INSTRUCTIONS ▸
1. According to the text on chop marks, in what year did China demonetize the silver coins?
2. Using the text on chop marks, explain why merchants stamped Chinese characters onto coins.

SELECTED EXCERPT ▸
══════════════════════════════

Chop marks on coins are Chinese characters stamped onto coins by merchants in order to validate the weight, authenticity and silver content of the coin.

Starting with the 18th century, a number of European, American and Japanese silver coins (generically known as the trade dollar) began circulating in the Far East. Each merchant's firm had its own mark and, after heavy circulation, the design of the coin became completely obliterated by the chop marks.[1]

Chop marks were also used on copper-alloy Chinese tokens from the province of Jiangsu at the time of the Taiping Rebellion, these tokens were usually issued by local authorities and could only be used to pay local merchants, tax collectors, local banks, and other local businesses during this period.[2]

The practice lasted until China demonetized the silver coins in 1933.[3]

Further reading[edit]

  • C.J. Gullberg, Chopmarked Coins - A History. The Silver Coins Used in China 1600-1935 (iAsure Group, 2014).

References[edit]

  1. ^ VanRyzin, Robert R. (2012-04-01). U.S. Coins Close Up: Tips to Identifying Valuable Types and Varieties. F+W Media, Inc. p. 240. ISBN 1440229848.

══════════════════════════════

ENTRIES SHOWN ▸
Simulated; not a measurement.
{"formula": "LaAuIn", "space_group": "P-62m", "property": "vacancy", "of": {"defect": "Au vacancy", "site": ["Au", "2d", "1/3", "2/3", 0.5], "charge": 0}, "method": {"name": "r²SCAN supercell, relaxed in a fixed cell", "program": "dft", "known_error": "In 25 pure metals the vacancy's energy was 0.3 eV from the measured one on average and up to 1.1 eV off; no alloy or metallic compound was checked, and of magnetic compounds only two oxides, whose O vacancies were 0.3 and 0.9 eV too high."}, "notes": ["It is in a supercell of 54 atoms that repeats every 11.6 Å.", "Its cell was run without spin, so no moment was looked for.", "In the compound the chemical potential of Au is at most its element's, and wherever it is lower, the vacancy costs less by as much.", "An element's sites are numbered in the order in which the structure lists them.", "The values leave out spin–orbit coupling."], "caution": "The crystal's structure or ground state is in some doubt; see the notes after the results.", "values": {"formation_energy_with_its_atom_put_in_its_element_eV": 1.98, "the_same_with_no_atom_moved_eV": 2.04, "element_as": "fcc Au (space group Fm-3m)", "change_of_net_moment_muB": null}, "structure": {"cell": {"a": 7.835, "c": 4.305}, "sites": [["La", "3f", 0.4143, 0, 0], ["Au", "1a", 0, 0, 0], ["Au", "2d", "1/3", "2/3", 0.5], ["In", "3g", 0.7546, 0, 0.5]], "relaxed_in": "r²SCAN", "starting_structure": "a measured one from the Crystallography Open Database"}, "ground_state": {"method": "r²SCAN", "program": "dft", "energy_above_hull_meV_per_atom": 0, "magnetic_order": "none"}, "notes_on_the_results": {"notes": ["Of the sites that DFT relaxed, the cheapest is Au2.", "Relaxing moves the nearest atoms: 3 In by 0.02 Å inwards; 6 La by 0.03 Å inwards.", "A learned potential (PET-OMat) gave DFT its first guesses, and found no other low minimum by pushing the atoms around this vacancy. Also relaxed: Au1, 0.04 eV higher (its largest move is In's 0.12 Å).", "The remaining notes are on the crystal's structure and ground state.", "Learned potentials relaxed some other structures of this formula and put them higher, and DFT didn't calculate them, so one may still be lower."]}, "run_times": {"this_property": ["The learned potential PET-OMat, relaxations of a supercell with a vacancy (53 atoms, 2 defect positions): 45 s on 16 vCPUs (AMD EPYC).", "r²SCAN relaxation in a fixed cell, 3 runs (3×3×3 k-mesh, 4 steps): from 55 s (53 atoms) to 1.8 min (54 atoms) on 16 vCPUs (AMD EPYC), summing to 3.6 min.", "r²SCAN single point, 2 runs (9 atoms): 23 s (162 k-points) and 59 s (750 k-points) on 4 vCPUs (AMD EPYC).", "r²SCAN single point, 4 runs (53 atoms): from 31 s (3×3×3 k-mesh) to 2.5 min (5×5×5 k-mesh) on 16 vCPUs (AMD EPYC), summing to 5.3 min.", "Together these used 2.7 vCPU-hours.", "Its runs, timed or not, include those on the perfect crystal, but not any shared ones behind its element's energy."]}}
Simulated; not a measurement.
{"formula": "TiZnSn", "space_group": "Cmmm", "property": "Mössbauer parameters", "of": {"nucleus": "119Sn"}, "method": {"name": "r²SCAN", "program": "dft", "known_error": "In our tests its isomer shifts missed 27 measured ones by 0.12 mm/s on average, and its splittings were typically a quarter off, and too large for tin(II)."}, "notes": ["The parameters are for atoms at rest. Velocities are for the γ ray of 23.87 keV. The splitting has the sign of eQVzz, for the excited level's tabulated quadrupole moment Q of −132 mb (Stone, IAEA, INDC(NDS)-0833, 2021).", "The isomer shift is against CaSnO₃ or SnO₂, from the density at the nucleus by a straight line that is fitted to the measured shifts of 27 sites. How well it ranks similar crystals hasn't been tested.", "Spin–orbit coupling is left out, which can move the gradients at and beside Sn. In our tests it moved some heavy elements' by next to nothing, and Bi's in Bi₂Se₃ by over half."], "values": {"sites": {"Sn": {"isomer_shift_mm_per_s": 1.81, "quadrupole_splitting_mm_per_s": -1.57, "Vzz_1e21_V_per_m2": 18.4, "asymmetry": 0.42, "Vzz_axis": "along b"}}}, "structure": {"cell": {"a": 4.023, "b": 12.971, "c": 4.043}, "sites": [["Ti", "4i", 0, 0.3488, 0], ["Zn", "2a", 0, 0, 0], ["Zn", "2c", 0.5, 0, 0.5], ["Sn", "4j", 0, 0.1633, 0.5]], "relaxed_in": "r²SCAN", "starting_structure": "a calculated one from the Alexandria database"}, "ground_state": {"method": "r²SCAN", "program": "dft", "energy_above_hull_meV_per_atom": 62, "magnetic_order": "none"}, "notes_on_the_results": {"notes": ["By Löwdin's projections, Sn's valence shell holds 1.47 s and 3.26 p electrons, of which the p orbital along the axis of Vzz holds 0.98 electrons, and the two across it 1.14 each on average. These counts move charge from anions to cations, so they compare only between sites with like neighbours, and to about 0.03 electron. In our tests an imbalance of under 0.2 electron followed the gradient poorly. In a few test crystals an s electron was worth about +3.6 mm/s of shift, and a p electron −0.4."]}, "run_times": {"this_property": ["r²SCAN single point with electric field gradients (6 atoms, 3,900 k-points): 17 s on 16 vCPUs (AMD EPYC).", "r²SCAN single point with electric field gradients (6 atoms, 1,728 k-points): 31 s on 4 vCPUs (AMD EPYC).", "r²SCAN single point (6 atoms, 864 k-points): 21 s on 4 vCPUs (AMD EPYC).", "Together these used 8.0 vCPU-minutes."]}}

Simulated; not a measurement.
{"formula": "Ba8PdO2", "space_group": "C2/m", "property": "electric field gradients and quadrupole couplings", "method": {"name": "r²SCAN+rVV10", "program": "dft", "known_error": "In our tests on 74 crystals, none a known magnet or with a U, 83 quadrupole couplings lay typically 10% from the measured ones, but small ones can be far off, and in four salts with nearly degenerate d orbitals Fe's Mössbauer splittings were mostly 1.6 to 3 times too large."}, "notes": ["The gradients are for atoms at rest. Vzz is the tensor's principal value of largest size. A coupling is the size of eQVzz/h, for the isotope's tabulated quadrupole moment Q (Stone, IAEA, INDC(NDS)-0833, 2021). A site's number counts its element's sites in the structure's order.", "The gradients are those of the magnetic state, whose order, uneven filling of the orbitals or slight distortion can give a site a gradient or an asymmetry that the structure's symmetry forbids. Where it makes a site's atoms differ, the largest is given. An NQR line leaves out the hyperfine field of that order, which would split it.", "The remaining notes are on the crystal's structure and ground state.", "r²SCAN+rVV10 can give a metal moments that are too large, or that the real one lacks, and can choose the wrong order."], "caution": "Some of these results are doubtful; see the notes after them.", "structure": {"cell": {"a": 14.477, "b": 10.159, "c": 7.391, "beta": 92.34}, "sites": [["Ba", "4i", 0.1668, 0, 0.3078], ["Ba", "4i", 0.3575, 0, 0.7336], ["Ba", "8j", 0.1102, 0.1979, 0.7675], ["Pd", "2a", 0, 0, 0], ["O", "4i", 0.1936, 0, 0.6512]], "relaxed_in": "r²SCAN+rVV10", "starting_structure": "a calculated one from the Alexandria database"}, "values": {"sites": {"Ba1": {"Vzz_1e21_V_per_m2": -17.7, "asymmetry": 0.05, "isotope": "137Ba", "quadrupole_coupling_size_MHz": 101, "highest_NQR_line_MHz": 50.4}, "Ba2": {"Vzz_1e21_V_per_m2": -15.4, "asymmetry": 0.07, "isotope": "137Ba", "quadrupole_coupling_size_MHz": 87.8, "highest_NQR_line_MHz": 43.9}, "Ba3": {"Vzz_1e21_V_per_m2": -12.5, "asymmetry": 0.19, "isotope": "137Ba", "quadrupole_coupling_size_MHz": 71.6, "highest_NQR_line_MHz": 36.0}, "Pd": {"Vzz_1e21_V_per_m2": null}, "O": {"Vzz_1e21_V_per_m2": -0.75, "asymmetry": 0.37, "Vzz_axis": "along a", "isotope": "17O", "quadrupole_coupling_size_MHz": 0.463, "highest_NQR_line_MHz": 0.136}}}, "ground_state": {"method": "r²SCAN+rVV10", "program": "dft", "energy_above_hull_meV_per_atom": 21, "magnetic_order": "ferromagnetic", "kind_of_order_is_decided_in_this_method": false}, "notes_on_the_results": {"notes": ["In 10²¹ V/m², Vzz comes out as +4.66 (asymmetry 0.10) at Pd. That isn't given as a value, since it's what is left of large parts that cancel, on which our codes have disagreed.", "At O, a coarser mesh of k-points changes the gradient by 22%.", "By Löwdin's projections, O's p orbital along the axis of Vzz holds 1.66 electrons, and the two across it 1.65 each on average. These counts move charge from anions to cations, so they compare only between sites with like neighbours, and to about 0.03 electron. In our tests an imbalance of under 0.2 electron followed the gradient poorly.", "At Ba1, Ba2 and Ba3, a coarser mesh of k-points may change the gradient by up to a quarter, or by 0.04 × 10²¹ V/m² where it is small.", "The remaining notes are on the crystal's structure and ground state.", "The magnetic order is undecided, since no order with opposed spins was tried."]}, "run_times": {"this_property": ["r²SCAN+rVV10 single point with electric field gradients, 2 runs (11 atoms, spin-polarised): 11 min (192 k-points) and 70 min (384 k-points) on 16 vCPUs (AMD EPYC).", "r²SCAN+rVV10 single point (11 atoms, 192 k-points, spin-polarised): 12 min on 16 vCPUs (AMD EPYC).", "Together these used 25 vCPU-hours."]}}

══════════════════════════════

SOLUTION LIST ▸
1. 1933

2. Merchants stamped the characters in order to validate the weight, authenticity and silver content of the coin.